KENYA- East Africa’s largest economy by GDP, Kenya, is targeting to establish large-scale and outgrowth schemes in eight counties for palm oil, sunflower oil, and soybeans production in collaboration with the Indonesian government.
According to the Investments, Trade, and Industry Cabinet Secretary, Moses Kuria, the partnership with the world’s largest edible oil producer will help Kenya attain edible oil sufficiency and cut the huge import bill the commodity attracts.
In a statement, CS Kuria said a delegation of the Indonesian government and leading private firms will soon be meeting President William Ruto and other members of the Executive for a joint discussion on the full development of the edible oil industry, which he says is currently being controlled by five companies.
The Minister of Maritime and Investment Affairs, Luhut Binsar, will lead the Indonesian delegation and will include private companies in different sectors interested in investing in Kenya’s edible oil industry.

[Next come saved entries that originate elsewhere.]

Pb2ZrTiO6 (Pmm2) by r²SCAN0 -> theoretical widest DOS gap near the Fermi level E_F 4.649 eV, theoretical E_LUMO − E_HOMO 4.649 eV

Computed values

When AsCCrTa₂ (Cmcm, #63) is calculated with r2SCAN, the ρ_calc is 11.96 g cm⁻³, the E_compound − E_competing phases is 110 meV/atom, the cohesive energy of the solid is 6.45 eV atom⁻¹ and the DOS(E_F) is 0.46 per eV per atom.
We ran r2SCAN on layered lithium niobite and found that its ρ_calc is 5.75 g cm⁻³, its E_compound − E_competing phases is -116 meV/atom and its cohesive energy of the solid is 6.03 eV atom⁻¹.
When (PBr3)(P4O9) (R3m) is calculated with r2SCAN+D4, the ρ_calc is 2.54 g cm⁻³ and the E_compound − E_competing phases is 67 meV/atom.
We ran r2SCAN+rVV10 on F₄HgSr (Pmc2₁, #26) and found that its ρ_calc is 7.44 g cm⁻³, its E_compound − E_competing phases is 7 meV/atom and its cohesive energy of the solid is 4.00 eV atom⁻¹.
the decomposition of surface-bound C2H6 to 2 surface-bound CH3 fragments on the Ir(111) facet was studied in rev-vdW-DF2 (remark: this method missed its lab check; only an estimate, as no saddle converged), where its Ea from the adsorbed reactant equals 1.70 eV and its apparent activation barrier, referenced to the gas-phase reactant equals 1.43 eV.

An In atom (bonded to 5 O; 3.51 Å from the defect) at interstitial H (charge +1; as a hydroxyl; nearest metals Zn at 2.4 Å, In at 2.6 Å, Ga at 2.6 Å, In at 2.8 Å and In at 3.1 Å) in amorphous mixed oxide of indium, gallium and zinc in the atomic proportions 5:1:3 was studied in r2SCAN (remark: such values missed their lab check, which had only other elements; a learned potential made the glass), where its indium-115 quadrupolar coupling C_Q equals -166 MHz and its quadrupole asymmetry parameter η equals 0.44.

Within r2SCAN, an O vacancy with added 2 F near the interface of HfO2/SiO2 on Si0.75Ge0.25(001) strained to Si (interface 1: top Si0.75Ge0.25(001) face/a-SiO2, site 0.1 Å into the SiO2) (remark: one site in one model; shallow levels aren't counted) is found to have a charge state stable throughout the band gap of Si0.75Ge0.25 of 0.00 e.

Within PBEsol, Pca2₁ ZrO2 with 6.25% Sc on cation sites, compensated by vacancies on 1.56% of O sites ((111) film, -1% biaxial strain, one Zr30Sc2O63 SQS) (remark: not checked against measurements) is found to have a lattice parameter a of 5.221 Å, a b-axis lattice constant of 5.027 Å and a c-axis lattice constant of 5.074 Å.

Calculated properties

ZrSnS2Te2 in P3m1 by HISS → theoretical VBM–CBM gap 0.00 eV
InGaSbAs in Pmc21 by GGA-PBEsol (remark: without LO-TO splitting) → maximum zone-center phonon frequency (no LO-TO splitting) 226 cm-1
MgNaTeI in P3m1, No. 156 by LDA → E_form -1.14 eV/atom
TiAs (titanium monoarsenide) in P4/nmm, No. 129 by HISS → average volume per atom 16.7 Å³/atom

According to CS Kuria, Kenya imports crude oil worth Ksh 140 billion (US$1b) annually through five companies of Bidco, Kapa Oil, Pwani Oil, Menengai, and Golden Africa.

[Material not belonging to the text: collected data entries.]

First-principles data

According to r2SCAN+rVV10, Mn_Li in lithium osmium chloride Li₂OsCl₆ (space group R3̄, no. 148) (1 out of 8) has a DOS near E_F (about ±0.4 eV) of 0.302 states/eV per atom, a spin polarization near E_F of -93.89 %, a total spin magnetic moment of the cell of 12 μ_B and a max. atomic spin moment m_s of 4.551 μ_B.
According to r2SCAN+SOC, v_Mg⁰ (site 1 of 2) in intermetallic Mg₂HfZrRh₄ (space group P4/mmm, no. 123) (32-atom supercell) has a DOS near E_F (about ±0.4 eV) of 0.278 states/eV per atom.
At the PBEsol level, v_Sn⁰ in intermetallic RhPtPdSn (space group Pmmm, no. 47) (32-atom supercell) shows a DOS near E_F (about ±0.4 eV) of 0.892 states/eV per atom.
At the PBEsol level, Hg_In in φ-AgIn₂ (1 out of 16) shows a DOS near E_F (about ±0.4 eV) of 0.365 states/eV per atom.
At the HSE06 level, Bi_Sn in intermetallic Sr₅Pd₂Sn (space group Fmmm, no. 69) (1 out of 4) shows a DOS near E_F (about ±0.4 eV) of 0.512 states/eV per atom.
At the r2SCAN level, a neutral Ti vacancy in TiCu2Sb (space group P4/mmm) (32-atom cell) shows a DOS near E_F (about ±0.4 eV) of 0.500 states/eV per atom.
At the PBEsol+D3(BJ) level, rock-salt ScS (space group Fm-3m) shows a DOS near E_F (about ±0.4 eV) of 0.483 states/eV per atom.
At the r2SCAN+D3(BJ)-ATM level, the titanium vanadium aluminum nitride Ti₅V₃Al₂N₆ (space group P3m1, no. 156) shows a DOS near E_F (about ±0.4 eV) of 0.517 states/eV per atom.
At the AM05 level, intermetallic Sr₂PdZnAl₆ (space group R3̄, no. 148) shows a DOS near E_F (about ±0.4 eV) of 0.294 states/eV per atom.
According to r2SCAN, WMoSiGe3 (space group Amm2) has a DOS near E_F (about ±0.4 eV) of 0.178 states/eV per atom.
At the LDA level, Cr5S8 (space group C2/m) (remark: not the ground state) shows a DOS near E_F (about ±0.4 eV) of 0.432 states/eV per atom, a spin polarization near E_F of 90.84 % and a max. atomic spin moment m_s of 3.250 μ_B.
According to N12, Be substituting for Ge in Fe3Ge (space group Pm-3m) (1 in 8) has a DOS near E_F (about ±0.4 eV) of 0.857 states/eV per atom, a spin polarization near E_F of -48.10 %, a total spin magnetic moment of the cell of 51.13 μ_B and a max. atomic spin moment m_s of 2.173 μ_B.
First-principles data

Mg6S5Te (space group C222) | HLE17 | computed E_g 3.61 eV
Sc2RuZn2 (space group I4/mmm) | HISS | computed E_g 0.00 eV
K2TlBr3 (space group Immm), (0 0 1)-oriented surface, 20.9 Å thick film | DFT (PBEsol) | computed E_g 3.40 eV
Ba2Ru2AsP (space group Imma) | HSE06 hybrid DFT | computed E_g 0.00 eV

Crystal  Symmetry  System  Theory  Remark  Result  expt.
Mo₂NbSb (molybdenum niobium antimonide)  P4₂/mmc  -  PET-MAD-S 1.6 (machine-learned potential)  -  volume 17 Å³/atom  -
stibnite Sb₂S₃  Pnma  +4.5% biaxial strain in the (001) plane  rVV10  -  energy relative to the unstrained cell 17.96 meV/atom; mean in-plane stress, positive in tension 2.340 GPa  -
Mn₄HgS₂Te₃  R3m  -  optB86b-vdW  not the ground state  magnetic moment 2.0 μB/atom  -
Ti₃Rh intermetallic  Pm3̄m  -  RPA@r2SCAN  -  formation energy -0.2 eV/atom  -
HfGa₃ intermetallic  Fmmm  -  r2SCAN+SOC  -  volume 17 Å³/atom  HfGa3 (I4/mmm): volume = 17.01 Å³/atom (diffraction)
B₂PAs  I4̄2d  -4.5% uniaxial strain along [110]  PBEsol+D3  -  volume 12 Å³/atom  -
InSiTe3  C2/m  -  rVV10  -  volume 33 Å³/atom  -
MgAsSe₂Br  C2/m  -  PET-OMat-S (machine-learned potential)  -  lowest optical phonon at the zone centre (negative if imaginary) 36.87 cm⁻¹; mean lattice thermal conductivity at 300 K 1.253 W/(m K); mean lattice thermal conductivity at 300 K with a single isotope of each element 1.263 W/(m K)  -
Cu₄TiTe₄ (copper titanium telluride)  I4̄2m  -  GGA-PBEsol  doubtful  hole mass (harmonic mean over directions) 0.801 m_e  -
TaPt₂ intermetallic  Immm  -  GGA-PBEsol  -  transverse speed of sound in a polycrystal 2.454 km/s; elastic Debye temperature 327.4 K  -
TiSiC2  P63mc  -  rMS-RPBEl  -  formation energy -0.1 eV/atom  -
Ag2CdSiSeTe3  Cm  -  r²SCAN  -  volume 30 Å³/atom  -
Ti₆O (titanium oxide)  P3̄1m  +2% uniaxial strain along [11-20]  mBEEF  -  volume 15 Å³/atom  unstrained Ti6O (P-31m): volume = 15.43 Å³/atom (diffraction)
ordered In₂STe₁.₅Se₀.₅  P1  +1% biaxial strain in the (010) plane  HSE  -  lowest optical phonon at the zone centre (negative if imaginary) 35.20 cm⁻¹  -
CdZn₂Te₃ (cadmium zinc telluride)  P3m1  at 1.5 GPa  GW (G0W0 from HSE06)  -  computed band gap 2.3 eV  -
MoIrGe (molybdenum iridium germanide)  F4̄3m  on the lattice of TiIrGe  r²SCAN  -  density of states within about 0.2 eV of the Fermi level 0.791 states/eV per atom; mean Fermi velocity 3.552 10⁵ m/s; Drude plasma energy (mean over directions) 4.509 eV; resistivity times mean free path, ρλ (mean over directions) 9.695 10⁻¹⁶ Ω m²  -
ordered Mo₀.₅W₀.₅Se₀.₇₅S₁.₂₅  Cm  -  HSE06+D3(BJ)  -  computed band gap 1.2 eV  -
Zn₂CuNiPt₂Ti₂  P4̄m2  -  r²SCAN  -  density of states within about 0.2 eV of the Fermi level 0.695 states/eV per atom  -
AgYOS  R3̄m  -  GGA-PBEsol  -  formation energy -2.0 eV/atom  -
CdAu₂Al intermetallic  Cm  -  HISS+SOC  -  density of states within about 0.2 eV of the Fermi level 0.201 states/eV per atom; mean Fermi velocity 12.09 10⁵ m/s  -
In₄N₃P  Pm  -  LAK  -  computed band gap 0.0 eV  -
NbTiMo₄ intermetallic  Cmmm  -  SevenNet-l3i5 (machine-learned potential)  -  bulk modulus 211 GPa  -
BaAuZn₂Ga intermetallic  I4mm  -  GGA-PBEsol  -  volume 21 Å³/atom  -
Pd₂CaAs₂P₂  Immm  -  GGA-PBEsol  -  formation energy -0.5 eV/atom  -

CaPdAlSi (R3m) / vdW-DF3-opt1 / calculated electronic band gap: 0.00 eV
tetragonal BaMoO₄ / DFT (PBEsol) / formation enthalpy: -2.61 eV per atom; vs experimental value: formation enthalpy -372.4 kcal/mol (298 K)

{"formula": "OH-terminated amorphous SiO2 (4.1 OH nm⁻²)", "case": "reaction O-H* + MoO2Cl2 → O-MoO2Cl* + HCl at a full inhibitor layer of acetic acid (bound by AcOH + OH* → C2H3O2* + H2O; 3.4 per nm²), less one molecule per cell,, supercell area 1.45 nm², p_gas = 10 Pa", "xc": "transition-state theory on ωB97M-V//r2SCAN+rVV10", "remark": "not checked against measurements; an unconfirmed saddle; one patch of a glass that a learned potential made; the slab has a lower form; with estimated vibrations", "activation energy of the reaction from the adsorbed state, from the local Arrhenius slope at 400 °C [eV]": 0.86, "log10 k_fwd (k_fwd in s⁻¹, adsorbed reactant) at 400 °C": 6.8, "common logarithm of the rate coefficient for the reverse process (per second) at 400 °C": 10.1, "lg of the reactive collision probability at the surface at 400 °C": -4.4}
Task: estimate the DFT-LDA result for silica (space group I41/amd, tetragonal) (remark: doubtful: it includes the strain energy of another functional's geometry).
Answer: energy relative to the C2/c phase 5.60 meV atom⁻¹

We ran PET-OMat-S (machine-learned potential) on Nb6Mn4CoPd (I4/mmm) and found that its energy of formation is -0.07 eV/atom.
When Ba2CdGa2O6 (C2/m) is calculated with PBEsol+D3(BJ), the energy of formation is -2.06 eV/atom.
When Pd2CuIn (P4/mmm) is calculated with r2SCAN, the energy of formation is -0.43 eV/atom.
When MgGeSb2O8 (C2/m) is calculated with MACE-MPA-0 (machine-learned potential), the energy of formation is -1.64 eV/atom.
We ran PET-MAD-S 1.6 (machine-learned potential) on B8As7P (P3m1) and found that its energy of formation is -0.12 eV/atom.
We ran SCAN+rVV10 on Y2LuF3Br6 (C2/m) and found that its energy of formation is -3.01 eV/atom.
We ran LAK on Y2InO (R-3m) and found that its energy of formation is -1.74 eV/atom.
We ran PET-OMAD-S (machine-learned potential) on CuGePSe (R3m) and found that its energy of formation is -0.16 eV/atom.
When Ca2PtN2 (I4/mmm) is calculated with PBEsol, the energy of formation is -0.76 eV/atom.
We ran PBEsol on Li2HgGeS2Te2 (Fmm2) and found that its energy of formation is -0.55 eV/atom.
We ran LDA on ordered In0.25Ga0.25Al0.5Sb0.5As0.5 (Cm) and found that its energy of formation is -0.23 eV/atom.
We ran MACE-MPA-0 (machine-learned potential) on SnPtO4 (P2/m) (remark: doubtful) and found that its energy of formation is -1.19 eV/atom.
We ran SCAN+rVV10 on Pb3Bi2Se6 (R-3m) and found that its energy of formation is -0.45 eV/atom.
We ran HSE06+D3(BJ) on TiV2S3Se3 (P3m1) (remark: doubtful: it includes the strain energy of another functional's geometry) and found that its energy of formation is -1.11 eV/atom.
When Ca2Mg3Pd (R-3m) is calculated with PBEsol, the energy of formation is -0.28 eV/atom.
We ran r2SCAN on LaRu (P63/mmc) and found that its energy of formation is -0.26 eV/atom.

“Last December, there was an outcry from consumers when the prices of edible oil skyrocketed to Ksh 480 per liter forcing the government to import edible oil through the Kenya National Trading Corporation thus reducing the retail price by more than half to Ksh 220 per liter,” said Kuria.
However, according to the edible oil manufacturing sub-sector under the Kenya Association of Manufacturers (KAM), the price increments have largely been due to movements in international prices.
“….driven by intense but positive competition, it is our position that local market prices always move based on international market forces and prevailing foreign exchange rates and not any other factors as evidenced in price trends over the last three years,” KAM said in a statement.
According to Triton Market Research, the market for edible oil in Kenya is likely to witness a CAGR of 13.37% based on revenue and 4.75% based on volume over the forecast period 2023-2028.
Therefore, investments into the local production capacities for edible oil are paramount to ensuring that the growing demand is met locally and that Kenyans are not over-reliant on imports.
According to KAM, over the last 5 years alone a total capital investment amounting to Ksh 100 billion (US$7.1 billion) was made by the 13 companies that manufacture and process Crude Palm Oil (CPO), Crude Sunflower seed Oil, Crude Soybean Oil, and Crude Corn Oil.
There is potential for continued investment into the sector, and collaborations with countries like Indonesia can bolster the edible oils industry in Kenya.